LARRY: I started home brewing early in 1980 and the home-brew store opened in 1983 from a birthday present, a $200 check. I had a $150 worth of inventory and was only open 10 hours a week. It was very, very quiet.

I was also selling home brew out of my basement and it was either I was going to go to jail for what I was doing or I had to get a license. It's Rock Bartley's knock on the door that scares the hell out of me, and I think I'm getting arrested, that's what makes me file for the license. Rock Bartley, knocked on my door at 10 o'clock at night on a Saturday to buy a case of beer with his band. It scared the crap out of me and the next day I wrote to the government and said "what do I need to do?"

"We didn't have any money, we didn't have proper facilities. It was basically a nightmare." The early days of Bell's

ROCK: We moved over to Kalamazoo Avenue, there was a plumber who owned that building and he rented the front area to Larry.

LARRY: It was the closest place to downtown Kalamazoo that was zoned for light industrial, but the neighborhood wasn't anything like it is today, most people didn't even want to go north of Michigan Avenue. There were homeless people on the property and prostitution taking place, sometimes even during the day. The whole building leaked, we used to call it Niagara Falls. We were right next to the railroad tracks and I thought the building would fall down when a train went by.

ROCK: It was pretty beat up.

LARRY: We didn't have any money, we didn't have proper facilities. It was basically a nightmare.

ROCK: We tried to improve things, like when he needed larger areas for making beer, we'd tear stuff out and put up walls so he could get more tanks in. A lot of the remodeling was just tearing stuff out to make more open spaces. When he expanded and went towards the back where the Eccentric Cafe is that was a big change that came about. It was a bigger space and I remember the brewers, they'd help us carry in the wood. It was a very friendly place. They were always really helpful and fun to be around, we'd all have beers after work. Although Larry wasn't so much selling beer out of there. You could just taste it. You couldn't buy a pint.

RIK: The original building was a big auto mechanic service station, gas station. When I started there in '93 we were just renting out the left wing of the current 15-barrel system side of the brewery. The whole back room, which is now our music venue, that was a plumber's warehouse. And the whole right side where the new kitchen and general store is, that was an old furniture shop and the beer garden was an auto junk yard. There was like eight or 10 people working there at the time, everybody did everything. It was really loose. You're washing kegs one hour, gluing labels on cases another hour. It was all over the board. It was crowded, very crowded, and very hot.

LARRY: There were some part-timers, there were some friends and some people who worked for stock or minimum wage. If you go back to 1987 I believe we had two female brewers on staff. Female brewers are rare now, we had two and that was unheard of.

LAURA: I used to hang out at the brewery on Saturday afternoons. We used to have odd jobs as we got older, I mean like six, seven, eight (years old). Painting and rubber cementing labels on the six packs, washing glasses, folding shirts. I remember doing inventory. I remember spending time at the brewery, playing ping-pong when we had the table. It was just normal. Growing up around the brewery was just what we did. It was Dad's job. We had a brewery.

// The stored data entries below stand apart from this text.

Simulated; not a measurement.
{"formula": "C21H28Cl6O3", "space_group": "P1", "property": "spin–orbit splittings at the band edges", "method": {"name": "r²SCAN with spin–orbit coupling", "program": "dft", "known_error": "In our tests on 11 semiconductors with no atom heavier than tellurium, r²SCAN's split-off energies were typically 5% under the measured ones (in Carrier and Wei, arXiv:cond-mat/0403409), while its gaps are usually too narrow, and its spin splittings have had only one test against measurement (Sakano et al., arXiv:1205.3005)."}, "notes": ["The bands, and so the gap, were made self-consistent with spin–orbit coupling, with no atom moved.", "Coordinates of k are in the reciprocal axes of the conventional cell.", "The remaining notes are on the crystal's structure and ground state.", "In a crystal of molecules, the gap in r²SCAN+rVV10 was typically 35 to 45% narrower than by G₀W₀ in our tests."], "values": {"r²SCAN_gap_without_the_coupling_eV": 2.92, "r²SCAN_gap_with_the_coupling_eV": 2.92, "valence_top_at": "Γ", "conduction_bottom_at": "near k = (0.02, 0.25, −0.54)", "valence_spin_splitting_meV": 0, "valence_spin_splitting_coefficient_α_eV_Å": "under 0.05", "conduction_spin_splitting_meV": 1}, "structure": {"cell": {"a": 6.197, "b": 9.194, "c": 11, "alpha": 104.93, "beta": 94.43, "gamma": 107.86}, "sites": [["C", "1a", 0, 0, 0], ["C", "1a", 0.0016, 0.9628, 0.2088], ["C", "1a", 0.0363, 0.1347, 0.6973], ["C", "1a", 0.0351, 0.5388, 0.8381], ["C", "1a", 0.0608, 0.6385, 0.3743], ["C", "1a", 0.1145, 0.0865, 0.8103], ["C", "1a", 0.1242, 0.2873, 0.5456], ["C", "1a", 0.171, 0.2873, 0.1477], ["C", "1a", 0.1942, 0.2416, 0.6482], ["C", "1a", 0.2145, 0.1313, 0.0875], ["C", "1a", 0.2477, 0.0526, 0.1919], ["C", "1a", 0.3383, 0.2079, 0.8943], ["C", "1a", 0.4081, 0.1593, 0.01], ["C", "1a", 0.4976, 0.4731, 0.558], ["C", "1a", 0.6232, 0.9568, 0.6846], ["C", "1a", 0.7151, 0.9078, 0.7948], ["C", "1a", 0.7352, 0.1222, 0.5371], ["C", "1a", 0.8046, 0.0738, 0.6398], ["C", "1a", 0.8379, 0.956, 0.0929], ["C", "1a", 0.8911, 0.2277, 0.4889], ["C", "1a", 0.916, 0.0441, 0.8856], ["H", "1a", 0.0237, 0.4151, 0.797], ["H", "1a", 0.0454, 0.2731, 0.2119], ["H", "1a", 0.0622, 0.5471, 0.4201], ["H", "1a", 0.0543, 0.896, 0.9615], ["H", "1a", 0.1086, 0.335, 0.0766], ["H", "1a", 0.1497, 0.9742, 0.773], ["H", "1a", 0.3311, 0.3788, 0.2031], ["H", "1a", 0.321, 0.3264, 0.9253], ["H", "1a", 0.3141, 0.2355, 0.3481], ["H", "1a", 0.3379, 0.9683, 0.1592], ["H", "1a", 0.3739, 0.2898, 0.6914], ["H", "1a", 0.4455, 0.0478, 0.9767], ["H", "1a", 0.4775, 0.2205, 0.8385], ["H", "1a", 0.4977, 0.5449, 0.6541], ["H", "1a", 0.4915, 0.0097, 0.7118], ["H", "1a", 0.5668, 0.2501, 0.0686], ["H", "1a", 0.5338, 0.8508, 0.6032], ["H", "1a", 0.5802, 0.5505, 0.5027], ["H", "1a", 0.5898, 0.3904, 0.5639], ["H", "1a", 0.5552, 0.0755, 0.4927], ["H", "1a", 0.5758, 0.8643, 0.8456], ["H", "1a", 0.6671, 0.2291, 0.3562], ["H", "1a", 0.7058, 0.8385, 0.0524], ["H", "1a", 0.7503, 0.0434, 0.1194], ["H", "1a", 0.7762, 0.8078, 0.7577], ["H", "1a", 0.8618, 0.149, 0.9188], ["H", "1a", 0.9642, 0.0245, 0.2992], ["H", "1a", 0.9878, 0.8432, 0.2127], ["O", "1a", 0.2672, 0.3895, 0.4913], ["O", "1a", 0.3886, 0.1605, 0.3094], ["O", "1a", 0.8345, 0.279, 0.3905], ["Cl", "1a", 0.0104, 0.7996, 0.4835], ["Cl", "1a", 0.0838, 0.6352, 0.7174], ["Cl", "1a", 0.2669, 0.6302, 0.9681], ["Cl", "1a", 0.3327, 0.7069, 0.3276], ["Cl", "1a", 0.774, 0.5416, 0.8913], ["Cl", "1a", 0.836, 0.5478, 0.2406]], "relaxed_in": "r²SCAN+rVV10", "starting_structure": "a measured one from the Crystallography Open Database"}, "ground_state": {"method": "r²SCAN+rVV10", "program": "dft", "energy_above_hull_meV_per_atom": 166, "magnetic_order": "none"}, "notes_on_the_results": {"notes": ["Without the coupling, neither edge is a threefold level that lies clear of the other bands, so no split-off energy is given.", "Spins at the valence edge: the band's two branches lie within 1 meV of each other. Near Γ they have no splitting that is linear in k, or one with a coefficient under 0.05 eV Å.", "Spins at the conduction edge: the band's two branches lie within 1 meV of each other. The edge lies 0.190 Å⁻¹ from the zone-boundary point k = (0, 0.5, −0.5), where time reversal makes them meet, and 1.4 meV lower than the band there. That is more than the splitting, so the edge has been moved by something else, and no linear coefficient describes it."]}, "run_times": {"this_property": ["r²SCAN single point, 2 runs (58 atoms): 18 s (24 k-points) and 24 s (72 k-points) on 16 vCPUs.", "r²SCAN single point with band energies, 2 runs (58 atoms, 24 k-points): 16 s (bands at 29 k-points) and 24 s (bands at 85 k-points) on 16 vCPUs (AMD EPYC).", "r²SCAN+SOC single point with band energies (58 atoms, 24 k-points, with a search for the band edges over many further k-points): 86 s on 16 vCPUs (AMD EPYC).", "Together these used 45 vCPU-minutes."]}}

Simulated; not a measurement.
{"formula": "Ba2YTaO6", "space_group": "I4/m", "property": "Raman spectrum", "method": {"name": "harmonic modes at Γ, from force constants, Born charges and Raman tensors by perturbation theory in r²SCAN, with Placzek's formula for a powder's areas at 532 nm and 300 K, off resonance", "program": "The DFT code, with our own scripts for the modes, their symmetries and their areas", "known_error": "In our tests on 40 insulators, half of 110 measured Raman lines were met within 1.4%, and nine in ten within 7%; the line of largest area was the one that is measured strongest in 8 of 10 crystals (whose spectra we took from memory), and no efficiency was set against a measured one."}, "notes": ["Strongest means of largest area. Widths aren't calculated, and a narrow line may stand taller.", "Only a few kinds of bond are examined in naming a mode's motion, so it may also stretch others.", "The values leave out spin–orbit coupling.", "The remaining notes are on the crystal's structure and ground state.", "In a wide-gap oxide of Ti, V, Nb, Ta, Mo or W, the gap in r²SCAN is typically 0 to 15% below the measured edge of absorption, by our tests."], "structure": {"cell": {"a": 5.965, "c": 8.48}, "sites": [["Ba", "4d", 0, 0.5, 0.25], ["Y", "2a", 0, 0, 0], ["Ta", "2b", 0, 0, 0.5], ["O", "4e", 0, 0, 0.2645], ["O", "8h", 0.2394, 0.29, 0]], "relaxed_in": "r²SCAN", "starting_structure": "a calculated one from the Materials Project"}, "values": {"lines_allowed_by_symmetry": 9, "strongest_line_cm-1": 101, "strongest_line_percent_of_area": 26, "strongest_line_efficiency_1e-9_per_cm_per_sr": 49, "total_efficiency_1e-9_per_cm_per_sr": 190, "lines": [{"frequency_cm-1": 22, "symmetry": "Eg", "area_percent_of_strongest": null, "kinetic_energy_and_motion": "O 98%; turns TaO₆ groups"}, {"frequency_cm-1": 101, "symmetry": "Eg", "area_percent_of_strongest": 100, "kinetic_energy_and_motion": "Ba 98%"}, {"frequency_cm-1": 104, "symmetry": "Bg", "area_percent_of_strongest": 57, "kinetic_energy_and_motion": "Ba 99%"}, {"frequency_cm-1": 111, "symmetry": "Ag", "area_percent_of_strongest": 59, "kinetic_energy_and_motion": "O 100%; turns TaO₆ groups"}, {"frequency_cm-1": 382, "symmetry": "Eg", "area_percent_of_strongest": 60, "kinetic_energy_and_motion": "O 99%; bends TaO₆ groups"}, {"frequency_cm-1": 385, "symmetry": "Bg", "area_percent_of_strongest": 40, "kinetic_energy_and_motion": "O 99%; bends TaO₆ groups"}, {"frequency_cm-1": 569, "symmetry": "Ag", "area_percent_of_strongest": "<1", "kinetic_energy_and_motion": "O 100%; stretches Ta–O antisymmetrically"}, {"frequency_cm-1": 570, "symmetry": "Bg", "area_percent_of_strongest": 12, "kinetic_energy_and_motion": "O 100%; stretches Ta–O antisymmetrically"}, {"frequency_cm-1": 815, "symmetry": "Ag", "area_percent_of_strongest": 57, "kinetic_energy_and_motion": "O 100%; stretches Ta–O symmetrically"}], "optical_modes_by_where_symmetry_allows_them": {"Raman": "3Ag + 3Bg + 3Eg", "infrared": "4Au + 5Eu", "neither Raman nor infrared": "Bu"}, "mean_electronic_permittivity": 4.26}, "ground_state": {"method": "r²SCAN", "program": "dft", "energy_above_hull_meV_per_atom": 0, "magnetic_order": "none"}, "notes_on_the_results": {"notes": ["Its lines under 50 cm⁻¹ aren't counted among the strongest, in the shares or in the efficiencies. They lie close to the laser's own line, and their areas go nearly as the inverse square of an unsure frequency. As calculated, and in percent of the strongest line above 50 cm⁻¹, the area is 633 at 22 cm⁻¹.", "For the three strongest lines above 50 cm⁻¹, the sites with at least 15% of the kinetic energy are: Ba (98%) in the Eg line at 101 cm⁻¹; O2 (51%) and O1 (49%) in the Eg line at 382 cm⁻¹; O2 (100%) in the Ag line at 111 cm⁻¹. An element's sites are numbered in the structure's order.", "A separate calculation of its harmonic spectrum, by frozen waves, found no imaginary mode at its own wavevectors."]}, "run_times": {"this_property": ["r²SCAN DFPT Γ-point phonons, permittivity and Born charges with their ground state (10 atoms, 4×4×4 k-mesh, further k-points of its own for the field's response): 20 s on 16 vCPUs (AMD EPYC).", "r²SCAN DFPT Raman tensors and χ⁽²⁾ with their ground state (10 atoms, 3×3×3 k-mesh, 4×4×4 k-mesh for the density and further k-points of its own for the field's response): 45 s on 16 vCPUs (Intel Xeon).", "Together these used 17 vCPU-minutes."]}}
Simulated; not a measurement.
{"formula": "AgSnTeO6", "space_group": "C2/c", "property": "altermagnetism and spin splitting", "method": {"name": "r²SCAN", "program": "dft", "known_error": "Its classing of a given order agreed with a second analysis for all 137 antiferromagnets in our tests, and r²SCAN overstated the largest splitting by 40% in the one metal that we set against photoemission (Yang et al., arXiv:2405.12575)."}, "notes": ["In the calculated order, spins are opposed in all of the Ag–Ag pairs at 4.77 Å and in none at 5.20 Å. The real crystal's pattern can be another.", "The remaining notes are on the crystal's structure and ground state.", "r²SCAN can choose the wrong magnetic order, or give one to a crystal that really has none."], "caution": "Some of these results are doubtful; see the notes after them.", "values": {"is_altermagnet": true, "largest_spin_moment_within_a_sphere_μB": 0.46, "wave_type": "d", "mean_splitting_in_the_top_1_eV_of_filled_states_eV": 0.041, "mean_splitting_in_the_bottom_1_eV_of_empty_states_eV": 0.076, "largest_splitting_in_those_filled_states_eV": 0.286, "is_clearly_below_other_sorts_of_order": false, "best_other_order_less_best_altermagnet_meV_per_magnetic_atom": -4.0}, "structure": {"cell": {"a": 5.2, "b": 9.409, "c": 9.543, "beta": 91.58}, "sites": [["Ag", "4a", 0, 0, 0], ["Sn", "4e", 0, 0.3049, 0.25], ["Te", "4e", 0, 0.6352, 0.25], ["O", "8f", 0.1466, 0.4796, 0.36], ["O", "8f", 0.1772, 0.2248, 0.8605], ["O", "8f", 0.1978, 0.149, 0.3668]], "relaxed_in": "r²SCAN", "starting_structure": "a calculated one from the Alexandria database"}, "ground_state": {"method": "r²SCAN", "program": "dft", "energy_above_hull_meV_per_atom": 40, "magnetic_order": "antiferromagnetic"}, "notes_on_the_results": {"notes": ["These values belong to the calculated collinear order, which may well not be the real one, and another order would have others. With no atom moved, an order that alternates from cell to cell lies 4 meV per Ag lower than the order that the search found.", "It is an altermagnet, of d-wave type. No translation or inversion takes one spin's atoms to the other's, but a twofold rotation does. So the two spins' bands are split, with a sign that changes across two surfaces through Γ. Of the orders that were searched, the best that isn't an altermagnet lies within 1 meV per Ag of it, which is too close to rank. That compares the best order of each sort on the structure and k-points of the search's rougher runs, and so leaves out what each gains by relaxing. An order that alternates from cell to cell is no altermagnet. For each of the 5 distinct ways to double the cell, the one that is most like this order was also run, with no atom moved from this order's own relaxed structure. The lowest of those, which alternates across the (010) planes, lies 4 meV per Ag lower. The energy that is given for the best other order counts the lowest of the doubled cells too.", "The splittings leave out spin–orbit coupling, and are between each band and the same band of the other spin at its k-point. A mean splitting is over a mesh of 1,009 k-points that is skewed to keep off the planes where symmetry allows no splitting. The largest splitting found in the top 1 eV of the filled states is 0.29 eV, between −0.37 and −0.08 eV from the valence top, at a point near k = (0.18, 0.6, −0.45). Bands are paired in order of energy, which understates a splitting where they cross. Here k is in the reciprocal axes of the conventional cell.", "Its class and wave type belong to the distorted crystal, and can be others in space group P-31c, with which the relaxation began.", "The remaining notes are on the crystal's structure and ground state.", "The crystal's relaxation began in space group P-31c with 18 atoms in the primitive cell, and didn't keep that symmetry.", "Against the structure on which the magnetic orders were first compared, the lowest one's relaxation strains the crystal by up to 2.6% and shifts atoms by up to 0.35 Å.", "Without a U, the gap in r²SCAN of a compound with moments on an open d shell can be several times too narrow."]}, "run_times": {"this_property": ["r²SCAN single point with band energies (18 atoms, 160 k-points, bands at 504 k-points, spin-polarised): 59 s on 16 vCPUs (AMD EPYC).", "r²SCAN single point, 6 runs (spin-polarised): from 23 s to 62 s (both of those: 36 atoms, 48 k-points) on 16 vCPUs (AMD EPYC), summing to 4.0 min.", "Together these used 81 vCPU-minutes."]}}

"Bell's wasn't like the other bars, and the crowd was different." The brewery serves its first pints, and develops a following

LARRY: In the early days I was able to do my own distribution and grow the business by knocking on doors. It just about killed me driving all over the state delivering beer. By the time '92 rolls around and we begin to have brewpubs in the state, we traded away the right to self-distribution for the right to sell beer by the glass. By '92 I pretty much had distribution all through the state through wholesalers.

ATIS: At that time, outside of taking tours out in Colorado or St. Louis or Milwaukee, there were no locally accessible breweries. There was no picking and choosing what you wanted to drink from a brewery, you were subject to what the market brought to you. Bell's wasn't like the other bars, and the crowd was different.

LISA: Yeah, the crowd was different. I remember my first time at Bell's, my college friends were interested in various herbal supplements, it was that kind of crowd that would go to Bell's and hang out. It was just one big room. I didn't really have any preconceived notions, but this just seemed so amazing.

ROCK: What I liked about it was it was like you were in the brewery. There wasn’t a lot of separation, as it developed it became that, but you could see the tanks, and they were small, they weren’t huge tanks. Larry would always have different kinds of beers; he was experimenting and learning. I think the first people that were coming in would give him feedback on which beers they liked and which beers they didn't like.

LISA: Back in the day you just drank whatever Larry was interested in making at the time. Maybe it was a java stout, so you drank java stout and you thought, "Wow, this is delicious," then you have two or three pints. It was before everyone knew what ABV meant, and then the next day, you thought "Oh, my god in heaven, I feel terrible."

ATIS: You hadn't been exposed to that before, drinking the commercial beers, this just opened up a whole new world to explore and become accustomed to.

"To call it a stage is a bit of an exaggeration." From casual music to a well-known concert venue 

LARRY: I had some friends of mine who had a bluegrass band and they played. They stood on top of a picnic table. That was inside, we didn't have an outdoor space at the time.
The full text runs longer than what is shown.